Task requirements:
Use the text below on Gawad Kalinga's funding to answer these questions.
1. Which national government has been giving aid directly to Gawad Kalinga?
2. From where do the American companies named send funds?
3. What amount is given for the entire budget of the Department of Agrarian Reform?

Segment Start: Document section

The major sources of funds are corporations and sociocivic groups, the national and local governments, Filipino organizations abroad, schools and universities, and philanthropic families and individuals here and overseas.
While the sources are many, they have common characteristics— they are not subject to graft, are neither liable for misuse nor susceptible to abuse in aid of electioneering, and are devoted to the common good.
And the resources transcend borders. The government of Canada has been giving aid directly to Gawad Kalinga, especially for calamity victims; American companies like AIG USA, Fedex, UPS and Proctor & Gamble send funds from their head offices.
Neither does it for diplomatic or commercial advantage.
View the scale of the resources raised in these comparative terms. The entire budget of the Department of Agrarian Reform (P1.9 billion) plus the capital outlays for the Department of Education (P2.9 billion) plus the budget of the University of the Philippines system (P4 billion): The figure only slightly exceeds what Gawad Kalinga has raised.

Segment End: Document section
Segment Start: Extracted material

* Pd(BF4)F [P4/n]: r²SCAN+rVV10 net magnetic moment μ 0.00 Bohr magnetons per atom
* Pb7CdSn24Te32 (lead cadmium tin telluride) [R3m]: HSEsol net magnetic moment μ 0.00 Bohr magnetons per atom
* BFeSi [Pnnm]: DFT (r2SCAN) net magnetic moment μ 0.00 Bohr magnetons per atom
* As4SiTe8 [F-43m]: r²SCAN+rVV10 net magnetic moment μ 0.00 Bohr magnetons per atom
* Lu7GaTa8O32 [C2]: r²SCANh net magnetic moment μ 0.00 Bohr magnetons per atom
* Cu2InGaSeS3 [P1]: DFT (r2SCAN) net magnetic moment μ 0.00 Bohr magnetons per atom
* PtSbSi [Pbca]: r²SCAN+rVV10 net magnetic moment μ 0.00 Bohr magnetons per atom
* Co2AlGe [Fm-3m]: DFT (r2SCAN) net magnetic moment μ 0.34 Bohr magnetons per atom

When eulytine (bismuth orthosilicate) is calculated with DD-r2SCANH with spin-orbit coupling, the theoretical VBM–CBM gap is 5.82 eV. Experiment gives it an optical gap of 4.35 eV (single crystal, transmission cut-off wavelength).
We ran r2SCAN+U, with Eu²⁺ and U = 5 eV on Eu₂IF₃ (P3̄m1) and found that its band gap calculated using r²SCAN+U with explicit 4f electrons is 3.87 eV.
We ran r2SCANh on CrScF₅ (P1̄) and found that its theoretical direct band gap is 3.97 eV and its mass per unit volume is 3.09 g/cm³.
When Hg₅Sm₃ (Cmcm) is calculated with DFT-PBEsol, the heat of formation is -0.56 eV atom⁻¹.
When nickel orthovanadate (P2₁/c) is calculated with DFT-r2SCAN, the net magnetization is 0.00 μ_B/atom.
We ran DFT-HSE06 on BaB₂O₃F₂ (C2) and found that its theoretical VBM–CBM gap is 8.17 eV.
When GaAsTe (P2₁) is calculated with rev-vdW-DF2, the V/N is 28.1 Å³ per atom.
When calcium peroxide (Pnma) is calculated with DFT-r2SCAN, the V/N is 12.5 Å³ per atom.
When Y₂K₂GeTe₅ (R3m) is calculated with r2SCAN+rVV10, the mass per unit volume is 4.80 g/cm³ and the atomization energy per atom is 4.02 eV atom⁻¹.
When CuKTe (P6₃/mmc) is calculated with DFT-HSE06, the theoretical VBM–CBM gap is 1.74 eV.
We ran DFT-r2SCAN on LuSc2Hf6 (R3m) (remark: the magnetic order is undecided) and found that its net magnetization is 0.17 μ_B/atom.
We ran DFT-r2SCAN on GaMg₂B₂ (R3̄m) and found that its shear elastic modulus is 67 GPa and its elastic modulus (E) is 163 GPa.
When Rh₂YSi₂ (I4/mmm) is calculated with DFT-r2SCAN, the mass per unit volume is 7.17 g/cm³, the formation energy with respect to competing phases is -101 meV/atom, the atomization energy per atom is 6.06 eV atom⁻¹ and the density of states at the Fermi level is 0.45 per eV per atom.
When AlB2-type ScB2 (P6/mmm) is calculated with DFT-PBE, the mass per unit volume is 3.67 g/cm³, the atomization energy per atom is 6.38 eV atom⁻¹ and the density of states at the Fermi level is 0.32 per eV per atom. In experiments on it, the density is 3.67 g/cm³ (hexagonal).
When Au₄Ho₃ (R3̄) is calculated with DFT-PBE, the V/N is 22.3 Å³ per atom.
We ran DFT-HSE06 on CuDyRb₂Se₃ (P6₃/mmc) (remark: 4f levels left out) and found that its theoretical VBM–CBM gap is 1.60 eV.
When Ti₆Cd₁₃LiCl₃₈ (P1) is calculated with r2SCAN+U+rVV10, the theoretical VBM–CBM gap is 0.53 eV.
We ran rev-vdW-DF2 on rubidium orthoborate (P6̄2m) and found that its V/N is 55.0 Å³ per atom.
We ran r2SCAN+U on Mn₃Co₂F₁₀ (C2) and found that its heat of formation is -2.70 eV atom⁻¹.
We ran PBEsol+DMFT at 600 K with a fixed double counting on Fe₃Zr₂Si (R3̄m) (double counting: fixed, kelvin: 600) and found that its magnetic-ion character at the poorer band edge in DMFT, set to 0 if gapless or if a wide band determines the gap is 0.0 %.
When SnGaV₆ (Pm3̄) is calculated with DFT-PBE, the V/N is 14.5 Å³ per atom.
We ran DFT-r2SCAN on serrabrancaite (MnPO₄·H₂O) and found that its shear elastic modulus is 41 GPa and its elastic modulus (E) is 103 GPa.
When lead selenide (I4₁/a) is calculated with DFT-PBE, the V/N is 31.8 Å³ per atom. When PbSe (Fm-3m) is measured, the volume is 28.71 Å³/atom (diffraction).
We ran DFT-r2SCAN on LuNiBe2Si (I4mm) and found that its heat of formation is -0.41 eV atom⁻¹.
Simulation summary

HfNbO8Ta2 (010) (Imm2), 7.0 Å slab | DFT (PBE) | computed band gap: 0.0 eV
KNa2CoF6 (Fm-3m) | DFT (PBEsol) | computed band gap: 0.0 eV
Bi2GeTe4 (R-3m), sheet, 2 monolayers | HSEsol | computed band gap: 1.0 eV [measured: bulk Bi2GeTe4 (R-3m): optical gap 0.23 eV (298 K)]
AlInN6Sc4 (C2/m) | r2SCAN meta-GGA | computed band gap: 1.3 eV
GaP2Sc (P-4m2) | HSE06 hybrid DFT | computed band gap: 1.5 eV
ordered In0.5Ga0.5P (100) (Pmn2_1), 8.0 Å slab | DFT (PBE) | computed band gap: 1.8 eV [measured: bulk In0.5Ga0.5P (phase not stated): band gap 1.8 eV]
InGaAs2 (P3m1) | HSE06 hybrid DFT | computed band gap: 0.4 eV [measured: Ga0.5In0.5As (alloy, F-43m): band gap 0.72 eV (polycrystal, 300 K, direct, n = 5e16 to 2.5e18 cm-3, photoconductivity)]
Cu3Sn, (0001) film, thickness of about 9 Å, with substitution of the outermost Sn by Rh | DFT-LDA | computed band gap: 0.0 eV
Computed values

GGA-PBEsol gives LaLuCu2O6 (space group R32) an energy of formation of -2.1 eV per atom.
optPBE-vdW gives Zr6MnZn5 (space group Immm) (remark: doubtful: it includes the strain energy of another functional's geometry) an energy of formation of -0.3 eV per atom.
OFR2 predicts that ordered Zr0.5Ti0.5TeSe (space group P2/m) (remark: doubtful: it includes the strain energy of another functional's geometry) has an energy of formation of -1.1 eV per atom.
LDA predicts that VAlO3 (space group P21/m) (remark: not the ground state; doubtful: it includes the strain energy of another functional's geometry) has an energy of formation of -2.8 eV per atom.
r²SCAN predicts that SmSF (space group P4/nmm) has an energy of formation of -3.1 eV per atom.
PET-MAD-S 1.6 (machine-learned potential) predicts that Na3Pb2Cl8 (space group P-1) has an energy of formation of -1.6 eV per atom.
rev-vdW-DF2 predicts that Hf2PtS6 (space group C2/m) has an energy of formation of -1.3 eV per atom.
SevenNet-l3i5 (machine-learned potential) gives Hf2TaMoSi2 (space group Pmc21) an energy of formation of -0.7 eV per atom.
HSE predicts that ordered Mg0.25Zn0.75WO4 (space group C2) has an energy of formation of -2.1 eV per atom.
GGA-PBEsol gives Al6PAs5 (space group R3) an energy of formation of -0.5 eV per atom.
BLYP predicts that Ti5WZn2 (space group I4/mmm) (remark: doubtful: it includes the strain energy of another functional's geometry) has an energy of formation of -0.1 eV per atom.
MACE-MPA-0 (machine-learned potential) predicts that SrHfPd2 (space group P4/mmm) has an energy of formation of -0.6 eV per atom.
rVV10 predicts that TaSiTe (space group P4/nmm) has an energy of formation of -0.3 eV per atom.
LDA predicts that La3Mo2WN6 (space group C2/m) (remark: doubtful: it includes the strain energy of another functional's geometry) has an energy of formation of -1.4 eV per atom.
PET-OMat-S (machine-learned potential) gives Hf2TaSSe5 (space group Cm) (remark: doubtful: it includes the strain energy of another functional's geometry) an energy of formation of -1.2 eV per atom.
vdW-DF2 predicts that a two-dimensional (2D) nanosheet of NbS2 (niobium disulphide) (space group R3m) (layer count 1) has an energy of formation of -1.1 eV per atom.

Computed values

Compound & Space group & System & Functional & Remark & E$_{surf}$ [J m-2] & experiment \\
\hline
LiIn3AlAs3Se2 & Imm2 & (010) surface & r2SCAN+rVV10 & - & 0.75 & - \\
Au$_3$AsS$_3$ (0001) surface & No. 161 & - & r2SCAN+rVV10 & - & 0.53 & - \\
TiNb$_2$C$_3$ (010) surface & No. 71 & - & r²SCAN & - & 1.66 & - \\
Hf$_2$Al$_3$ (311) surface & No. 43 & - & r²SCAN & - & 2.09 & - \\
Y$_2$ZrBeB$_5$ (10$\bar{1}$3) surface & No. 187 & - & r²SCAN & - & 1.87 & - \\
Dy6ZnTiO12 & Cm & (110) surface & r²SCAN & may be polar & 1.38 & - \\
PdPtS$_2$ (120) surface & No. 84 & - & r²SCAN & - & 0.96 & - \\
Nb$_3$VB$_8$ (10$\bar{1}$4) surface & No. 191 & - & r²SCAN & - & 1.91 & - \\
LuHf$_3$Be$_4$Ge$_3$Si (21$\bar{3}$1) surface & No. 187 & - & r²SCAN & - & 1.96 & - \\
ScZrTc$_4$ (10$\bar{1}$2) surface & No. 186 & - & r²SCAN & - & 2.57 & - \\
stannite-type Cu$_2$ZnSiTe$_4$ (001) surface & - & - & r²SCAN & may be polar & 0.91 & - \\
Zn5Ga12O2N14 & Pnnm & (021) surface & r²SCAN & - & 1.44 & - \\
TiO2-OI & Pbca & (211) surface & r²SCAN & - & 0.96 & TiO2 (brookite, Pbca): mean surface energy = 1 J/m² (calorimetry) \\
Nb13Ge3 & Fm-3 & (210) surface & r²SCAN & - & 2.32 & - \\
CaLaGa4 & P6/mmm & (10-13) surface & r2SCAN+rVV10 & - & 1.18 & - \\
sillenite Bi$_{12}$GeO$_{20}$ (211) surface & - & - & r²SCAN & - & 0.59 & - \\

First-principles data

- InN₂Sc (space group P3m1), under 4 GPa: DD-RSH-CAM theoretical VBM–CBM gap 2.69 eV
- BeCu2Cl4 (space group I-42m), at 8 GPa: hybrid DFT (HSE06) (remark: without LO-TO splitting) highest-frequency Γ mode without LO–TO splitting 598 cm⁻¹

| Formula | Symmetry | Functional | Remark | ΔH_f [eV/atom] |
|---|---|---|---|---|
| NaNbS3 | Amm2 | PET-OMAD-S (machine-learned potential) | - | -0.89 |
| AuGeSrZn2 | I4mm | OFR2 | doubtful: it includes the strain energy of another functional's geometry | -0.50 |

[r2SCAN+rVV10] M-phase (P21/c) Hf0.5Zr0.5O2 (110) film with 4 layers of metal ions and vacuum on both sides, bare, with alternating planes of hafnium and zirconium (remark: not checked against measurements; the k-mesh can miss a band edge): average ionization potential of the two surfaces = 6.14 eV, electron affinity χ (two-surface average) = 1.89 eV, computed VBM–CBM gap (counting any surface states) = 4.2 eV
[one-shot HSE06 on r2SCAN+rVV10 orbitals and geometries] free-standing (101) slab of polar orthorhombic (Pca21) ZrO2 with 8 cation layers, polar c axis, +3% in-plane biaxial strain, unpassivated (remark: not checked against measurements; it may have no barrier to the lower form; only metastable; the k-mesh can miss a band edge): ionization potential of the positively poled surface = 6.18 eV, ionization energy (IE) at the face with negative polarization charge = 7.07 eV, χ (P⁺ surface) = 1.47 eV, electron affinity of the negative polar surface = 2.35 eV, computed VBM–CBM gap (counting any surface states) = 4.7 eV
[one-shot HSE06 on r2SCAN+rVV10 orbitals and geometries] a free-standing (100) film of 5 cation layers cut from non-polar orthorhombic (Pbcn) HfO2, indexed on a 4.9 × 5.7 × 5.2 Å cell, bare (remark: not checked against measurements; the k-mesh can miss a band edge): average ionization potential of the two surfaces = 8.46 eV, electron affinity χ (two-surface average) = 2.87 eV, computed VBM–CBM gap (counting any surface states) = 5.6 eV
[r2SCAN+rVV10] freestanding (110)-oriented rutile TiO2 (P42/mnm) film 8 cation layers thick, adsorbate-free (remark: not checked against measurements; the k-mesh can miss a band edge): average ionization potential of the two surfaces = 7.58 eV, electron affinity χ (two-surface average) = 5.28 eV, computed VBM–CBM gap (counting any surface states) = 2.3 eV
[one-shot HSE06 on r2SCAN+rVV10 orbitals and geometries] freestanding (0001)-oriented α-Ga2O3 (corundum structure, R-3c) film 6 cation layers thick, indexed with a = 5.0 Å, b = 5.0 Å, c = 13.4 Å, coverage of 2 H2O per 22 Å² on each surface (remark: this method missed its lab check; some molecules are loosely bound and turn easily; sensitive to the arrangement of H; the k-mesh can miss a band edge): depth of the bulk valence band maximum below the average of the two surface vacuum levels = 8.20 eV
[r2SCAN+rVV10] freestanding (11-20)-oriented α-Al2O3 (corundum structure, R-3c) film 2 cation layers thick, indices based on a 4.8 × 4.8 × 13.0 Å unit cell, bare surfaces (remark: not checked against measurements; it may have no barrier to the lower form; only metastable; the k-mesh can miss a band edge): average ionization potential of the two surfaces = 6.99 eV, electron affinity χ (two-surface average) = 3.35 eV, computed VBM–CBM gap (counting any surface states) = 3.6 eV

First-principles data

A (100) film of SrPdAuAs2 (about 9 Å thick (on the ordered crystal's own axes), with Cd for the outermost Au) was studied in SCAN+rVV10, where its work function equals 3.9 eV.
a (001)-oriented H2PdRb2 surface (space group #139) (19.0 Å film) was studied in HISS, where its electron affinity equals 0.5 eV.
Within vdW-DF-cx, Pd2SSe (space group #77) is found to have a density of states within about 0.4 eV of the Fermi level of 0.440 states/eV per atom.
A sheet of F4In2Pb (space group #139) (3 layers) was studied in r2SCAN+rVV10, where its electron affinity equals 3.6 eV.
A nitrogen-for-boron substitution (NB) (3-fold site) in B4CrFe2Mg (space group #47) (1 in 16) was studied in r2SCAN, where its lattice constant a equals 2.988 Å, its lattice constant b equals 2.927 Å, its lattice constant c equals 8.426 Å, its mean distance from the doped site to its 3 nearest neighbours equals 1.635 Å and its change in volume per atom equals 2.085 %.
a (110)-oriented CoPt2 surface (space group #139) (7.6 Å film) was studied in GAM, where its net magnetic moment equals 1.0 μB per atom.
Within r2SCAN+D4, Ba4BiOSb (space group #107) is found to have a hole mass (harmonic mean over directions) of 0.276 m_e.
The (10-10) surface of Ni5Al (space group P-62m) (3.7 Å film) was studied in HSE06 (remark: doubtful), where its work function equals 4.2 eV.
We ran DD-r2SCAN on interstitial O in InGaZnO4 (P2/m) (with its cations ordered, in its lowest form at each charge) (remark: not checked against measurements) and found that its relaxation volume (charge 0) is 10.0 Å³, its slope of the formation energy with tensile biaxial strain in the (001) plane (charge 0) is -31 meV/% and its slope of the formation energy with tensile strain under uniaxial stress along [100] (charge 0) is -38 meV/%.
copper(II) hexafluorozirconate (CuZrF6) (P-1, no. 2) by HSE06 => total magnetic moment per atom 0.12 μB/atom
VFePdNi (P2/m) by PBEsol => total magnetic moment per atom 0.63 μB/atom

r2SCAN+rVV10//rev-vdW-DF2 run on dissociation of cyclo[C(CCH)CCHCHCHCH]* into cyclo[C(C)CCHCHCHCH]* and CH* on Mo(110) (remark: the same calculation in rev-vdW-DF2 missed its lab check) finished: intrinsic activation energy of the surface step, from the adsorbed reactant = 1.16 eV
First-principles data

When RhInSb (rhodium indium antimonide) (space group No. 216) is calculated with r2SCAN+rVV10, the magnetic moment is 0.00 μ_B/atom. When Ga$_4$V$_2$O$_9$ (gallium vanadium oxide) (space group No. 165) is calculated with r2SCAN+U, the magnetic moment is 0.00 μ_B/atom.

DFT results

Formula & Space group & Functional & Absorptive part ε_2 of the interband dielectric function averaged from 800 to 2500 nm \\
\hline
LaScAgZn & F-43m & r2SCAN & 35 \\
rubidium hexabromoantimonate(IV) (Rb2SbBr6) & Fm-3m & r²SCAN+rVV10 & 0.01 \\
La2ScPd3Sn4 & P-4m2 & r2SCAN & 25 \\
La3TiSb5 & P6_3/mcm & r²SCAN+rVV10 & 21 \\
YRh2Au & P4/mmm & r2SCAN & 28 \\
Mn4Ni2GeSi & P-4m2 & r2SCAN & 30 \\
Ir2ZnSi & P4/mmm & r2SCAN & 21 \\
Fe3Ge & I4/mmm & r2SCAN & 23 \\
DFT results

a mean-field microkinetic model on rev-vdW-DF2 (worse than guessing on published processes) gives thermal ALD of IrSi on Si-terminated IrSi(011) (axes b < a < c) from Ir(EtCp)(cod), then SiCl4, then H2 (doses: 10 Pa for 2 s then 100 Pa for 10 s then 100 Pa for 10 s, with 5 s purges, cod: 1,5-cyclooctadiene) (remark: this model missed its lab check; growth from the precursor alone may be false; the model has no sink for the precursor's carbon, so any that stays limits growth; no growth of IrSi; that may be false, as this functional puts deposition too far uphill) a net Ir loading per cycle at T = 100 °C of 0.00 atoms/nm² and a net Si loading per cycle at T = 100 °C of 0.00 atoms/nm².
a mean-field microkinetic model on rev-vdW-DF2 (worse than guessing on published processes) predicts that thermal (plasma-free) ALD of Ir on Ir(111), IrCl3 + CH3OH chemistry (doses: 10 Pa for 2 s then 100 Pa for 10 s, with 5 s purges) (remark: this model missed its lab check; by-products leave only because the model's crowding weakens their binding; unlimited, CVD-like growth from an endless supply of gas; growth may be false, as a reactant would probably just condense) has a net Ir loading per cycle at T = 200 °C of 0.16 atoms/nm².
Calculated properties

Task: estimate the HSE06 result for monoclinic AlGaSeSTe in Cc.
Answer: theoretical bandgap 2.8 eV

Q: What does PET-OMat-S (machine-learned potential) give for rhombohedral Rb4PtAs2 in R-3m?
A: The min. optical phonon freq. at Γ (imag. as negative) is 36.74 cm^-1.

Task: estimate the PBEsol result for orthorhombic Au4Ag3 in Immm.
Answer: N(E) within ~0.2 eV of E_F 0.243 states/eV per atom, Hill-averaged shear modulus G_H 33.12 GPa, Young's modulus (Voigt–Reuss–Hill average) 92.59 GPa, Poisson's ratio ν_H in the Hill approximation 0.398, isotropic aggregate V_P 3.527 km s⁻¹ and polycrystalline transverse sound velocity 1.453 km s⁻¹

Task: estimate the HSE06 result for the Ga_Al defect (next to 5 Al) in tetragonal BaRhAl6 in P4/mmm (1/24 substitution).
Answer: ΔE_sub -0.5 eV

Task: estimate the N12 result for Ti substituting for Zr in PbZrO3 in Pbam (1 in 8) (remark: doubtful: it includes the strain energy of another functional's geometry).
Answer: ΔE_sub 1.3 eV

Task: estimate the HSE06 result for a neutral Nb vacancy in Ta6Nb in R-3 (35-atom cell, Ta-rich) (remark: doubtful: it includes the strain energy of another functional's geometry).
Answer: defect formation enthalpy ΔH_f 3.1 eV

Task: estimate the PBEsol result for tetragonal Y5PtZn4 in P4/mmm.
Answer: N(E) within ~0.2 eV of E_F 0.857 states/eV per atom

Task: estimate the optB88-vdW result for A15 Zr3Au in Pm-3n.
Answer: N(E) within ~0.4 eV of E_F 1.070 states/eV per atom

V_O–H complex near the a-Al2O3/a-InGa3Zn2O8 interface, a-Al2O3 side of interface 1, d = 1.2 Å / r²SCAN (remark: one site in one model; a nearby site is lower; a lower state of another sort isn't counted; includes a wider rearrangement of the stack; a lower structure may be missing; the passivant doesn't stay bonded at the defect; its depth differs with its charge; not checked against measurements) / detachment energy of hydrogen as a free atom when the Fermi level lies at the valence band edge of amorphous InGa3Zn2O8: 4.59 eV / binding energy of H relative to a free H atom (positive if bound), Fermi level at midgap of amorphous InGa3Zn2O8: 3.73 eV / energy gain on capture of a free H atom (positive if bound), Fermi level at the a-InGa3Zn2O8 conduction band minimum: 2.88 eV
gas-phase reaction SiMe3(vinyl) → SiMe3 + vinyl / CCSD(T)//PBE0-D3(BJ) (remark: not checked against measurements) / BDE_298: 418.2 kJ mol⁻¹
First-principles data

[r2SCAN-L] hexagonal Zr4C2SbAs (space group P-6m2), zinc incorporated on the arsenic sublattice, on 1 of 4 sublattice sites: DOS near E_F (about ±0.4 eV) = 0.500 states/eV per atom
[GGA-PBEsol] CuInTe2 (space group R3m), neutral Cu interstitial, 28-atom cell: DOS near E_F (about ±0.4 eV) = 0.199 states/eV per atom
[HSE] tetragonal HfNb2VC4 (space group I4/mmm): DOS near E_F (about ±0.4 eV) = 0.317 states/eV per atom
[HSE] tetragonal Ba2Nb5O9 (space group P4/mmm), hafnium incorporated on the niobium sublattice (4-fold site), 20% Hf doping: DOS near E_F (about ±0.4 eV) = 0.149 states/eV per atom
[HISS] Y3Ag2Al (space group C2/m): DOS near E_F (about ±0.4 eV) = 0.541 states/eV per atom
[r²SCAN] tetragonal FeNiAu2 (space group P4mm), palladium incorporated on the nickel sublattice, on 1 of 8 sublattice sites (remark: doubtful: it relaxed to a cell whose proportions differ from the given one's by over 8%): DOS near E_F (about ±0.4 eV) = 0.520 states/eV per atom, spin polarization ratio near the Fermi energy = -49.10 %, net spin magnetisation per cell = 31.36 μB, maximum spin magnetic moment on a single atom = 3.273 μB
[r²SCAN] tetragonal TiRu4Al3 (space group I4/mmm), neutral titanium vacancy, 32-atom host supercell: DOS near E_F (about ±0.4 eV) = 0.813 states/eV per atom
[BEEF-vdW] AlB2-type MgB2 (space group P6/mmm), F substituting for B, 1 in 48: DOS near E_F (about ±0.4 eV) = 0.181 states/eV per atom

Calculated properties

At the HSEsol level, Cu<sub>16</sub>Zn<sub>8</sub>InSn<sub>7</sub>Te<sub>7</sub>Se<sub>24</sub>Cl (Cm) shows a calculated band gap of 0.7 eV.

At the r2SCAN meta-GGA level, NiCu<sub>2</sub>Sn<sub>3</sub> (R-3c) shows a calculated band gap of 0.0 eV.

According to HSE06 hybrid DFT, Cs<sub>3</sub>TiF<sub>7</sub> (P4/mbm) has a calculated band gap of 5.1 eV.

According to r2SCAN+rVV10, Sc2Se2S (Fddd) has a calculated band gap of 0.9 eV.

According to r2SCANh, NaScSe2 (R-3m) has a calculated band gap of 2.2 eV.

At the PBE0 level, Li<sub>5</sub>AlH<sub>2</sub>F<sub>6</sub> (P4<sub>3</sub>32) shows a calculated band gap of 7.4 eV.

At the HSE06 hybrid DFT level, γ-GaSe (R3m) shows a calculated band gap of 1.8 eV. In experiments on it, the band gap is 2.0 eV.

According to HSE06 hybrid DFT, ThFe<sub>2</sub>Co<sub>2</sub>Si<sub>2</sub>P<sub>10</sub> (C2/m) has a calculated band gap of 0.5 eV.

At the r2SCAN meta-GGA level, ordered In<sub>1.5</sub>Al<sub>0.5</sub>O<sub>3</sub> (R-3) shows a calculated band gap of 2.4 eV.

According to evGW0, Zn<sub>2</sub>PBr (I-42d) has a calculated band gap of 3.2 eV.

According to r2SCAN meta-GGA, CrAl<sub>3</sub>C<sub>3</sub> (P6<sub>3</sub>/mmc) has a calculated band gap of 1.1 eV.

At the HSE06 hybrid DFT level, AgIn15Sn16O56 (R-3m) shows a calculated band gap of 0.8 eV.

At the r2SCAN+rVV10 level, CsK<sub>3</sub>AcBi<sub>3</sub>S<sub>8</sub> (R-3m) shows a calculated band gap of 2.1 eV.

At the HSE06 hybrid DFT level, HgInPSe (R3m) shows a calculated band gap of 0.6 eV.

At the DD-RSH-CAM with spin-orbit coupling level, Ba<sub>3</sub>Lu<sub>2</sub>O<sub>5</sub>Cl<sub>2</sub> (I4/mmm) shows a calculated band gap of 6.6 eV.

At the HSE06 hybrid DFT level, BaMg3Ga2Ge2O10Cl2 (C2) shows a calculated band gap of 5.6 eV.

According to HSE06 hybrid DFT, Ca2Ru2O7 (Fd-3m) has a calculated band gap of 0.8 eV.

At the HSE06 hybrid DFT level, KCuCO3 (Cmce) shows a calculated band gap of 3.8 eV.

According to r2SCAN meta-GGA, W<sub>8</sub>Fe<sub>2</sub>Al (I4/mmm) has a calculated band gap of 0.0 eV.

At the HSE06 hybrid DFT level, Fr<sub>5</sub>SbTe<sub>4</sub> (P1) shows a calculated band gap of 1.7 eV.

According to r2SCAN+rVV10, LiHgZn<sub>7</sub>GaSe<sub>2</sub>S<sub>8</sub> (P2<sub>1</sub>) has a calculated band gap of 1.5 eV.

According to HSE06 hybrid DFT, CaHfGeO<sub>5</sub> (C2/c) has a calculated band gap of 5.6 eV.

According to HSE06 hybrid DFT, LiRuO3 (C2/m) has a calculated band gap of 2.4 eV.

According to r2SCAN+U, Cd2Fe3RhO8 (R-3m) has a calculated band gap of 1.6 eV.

Segment End: Extracted material

Reply to the task:
1. The government of Canada.
2. From their head offices.
3. P1.9 billion.